§ **Extract to read**
The Economist does a great follow up on the posts for Friday, about thinking of subprime loans as also reflecting a collapse of prime mortgages.
One surprising thing about subprime borrowers is that up until the mid 2000s most loans were used to refinance rather than purchase a new home. So many subprime borrowers initially qualified for a prime loan, but then refinanced using subprime. This signals deeper financial issues with many subprime borrowers. It would take a significant shock to lower your credit score and make you refinance your mortgage at a higher rate. It suggests many subprime borrowers were struggling to stay in a home they already bought through a prime lender.
So we are getting a better picture on the consumer demand side. But one question floating out there is “why would banks want to issue these high-risk, perpetually refinancing subprime loans?” In trying to start to tie together some threads I’ve been thinking and writing about over the past month, I want to explain how to think of this in terms of prepayment penalties, something that had been outlawed until the early 1980s but was allowed as part of the first wave of neoliberal financial deregulation.
Looking at another Boston Fed paper, Making Sense of the Subprime Crisis, we see this:
Investors allocated appreciable fractions of their portfolios to the subprime market because, in one key sense, it was considered less risky than the prime market. The issue was prepayments, and the evidence showed that subprime borrowers prepaid much less efficiently than prime borrowers, meaning that they did not immediately exploit advantageous changes in interest rates to refinance into lower rate loans. Thus, the sensitivity of the income stream from a pool of subprime loans to interest rate changes was lower than the sensitivity of a pool of prime mortgages. According to classical finance theory, one could even argue that subprime loans were less risky in an absolute sense. While subprime borrowers had a lot of idiosyncratic risk, as evidenced by their problematic credit histories, such borrower-specific shocks can be diversified away in a large enough pool. In addition, the absolute level of prepayment (rather than its sensitivity to interest rate changes) of subprime loans is quite high, reflecting the fact that borrowers with such loans either resolve their personal financial difficulties and graduate into a prime loan or encounter further problems and refinance again into a new subprime loan, terminating the previous loan. However, this prepayment was also thought to be effectively uncorrelated across borrowers and not tightly related to changes in the interest rate environment. Mortgage pricing revolved around the sensitivity of refinancing to interest rates; subprime loans appeared to be a useful class of assets whose cash flow was not particularly correlated with interest rate shocks. Thus, Bank A analysts wrote, in 2005:
[Subprime] prepayments are more stable than prepayments on prime mort-
gages adding appeal to [subprime] securities.

§ **Tasks and exercises**
[A] List each specific year or part of a decade mentioned in the post about subprime loans, and say what the post connects with it.
[B] In one to three sentences, explain why the absolute level of prepayment on subprime loans is quite high, according to the post about subprime loans.

§ **The data**
DFT results

Q: What does AMSET without the carriers' screening of phonons (r2SCAN's bands fitted to HSE06's, with spin-orbit coupling) give for rock-salt lead telluride?
A: The electron mobility at 600 K (AMSET) is 414 cm2/V·s, the Seebeck coefficient calculated with AMSET at 600 K and an electron concentration of 10¹⁹ cm⁻³ is -165 μV/K, the electron mobility μ$_{e}$ at 600 K along the second-highest-mobility axis (AMSET) is 414 cm2/V·s, the electron POP scattering rate at 600 K (undoped crystal) is 60.3 per ps, the fraction of electron scattering due to polar phonons in the pure crystal at 600 K is 94 % and the σ (AMSET, n$_{e}$ = 10¹⁹ cm⁻³, T = 600 K) is 550 S/cm.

DFT results

We ran PBEsol on HSE06 geometries on B substituting for Ga neighboring B substituting for Ga in alpha-gallium mononitride (charge +1, spin 1/2, about C1 symmetry, nucleus: Ga with 4 N at 1.93 to 2.00 Å, 2.0 Å from the atom with the most spin) and found that its ⁶⁹Ga quadrupolar coupling constant C_Q is 16.7 MHz and its integrated spin magnetization in the atom's Voronoi volume is -0.003 electrons. We ran DD-PBE0 on HSE06 geometries on interstitial O neighboring interstitial O in beta-gallium sesquioxide (charge -1, spin 1/2, about Ci symmetry, nucleus: Ga with 6 O at 1.92 to 2.08 Å, 4.4 Å from the atom with the most spin, mean of 2 alike) (remark: this charge is never the stable one) and found that its ⁶⁹Ga quadrupolar coupling constant C_Q is 10.9 MHz and its integrated spin magnetization in the atom's Voronoi volume is 0.001 electrons.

1. rock-salt scandium monosulphide: DFT (LDA) bulk modulus B 119 GPa
2. cesium sodium lanthanum chloride (space group P4/mmm), P = 2 GPa: HSE06@PBE theoretical direct gap Eg,dir 5.335 eV
3. TaMo3S5Te3 (space group Pm), +1.6% uniaxial strain parallel to [100]: r2SCAN+D3(BJ) distance from sulfur to the furthest atom in its first coordination sphere 2.470 Å
4. Pd6Si2Ge (space group P-62m): SevenNet-0 (machine-learned potential) (remark: doubtful: it relaxed to a cell whose proportions differ from the given one's by over 8%) total energy with respect to the P-6-ordered phase 26.18 meV per atom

§ **Replies**
[A]
- Mid 2000s: up until then, most subprime loans were used to refinance rather than purchase a new home.
- Early 1980s: prepayment penalties had been outlawed until then.
- 2005: Bank A analysts wrote that subprime prepayments are more stable than prepayments on prime mortgages, adding appeal to subprime securities.

[B] Borrowers with subprime loans either resolve their personal financial difficulties and graduate into a prime loan, or run into further problems and refinance into a new subprime loan. Refinancing in this way terminates the previous loan.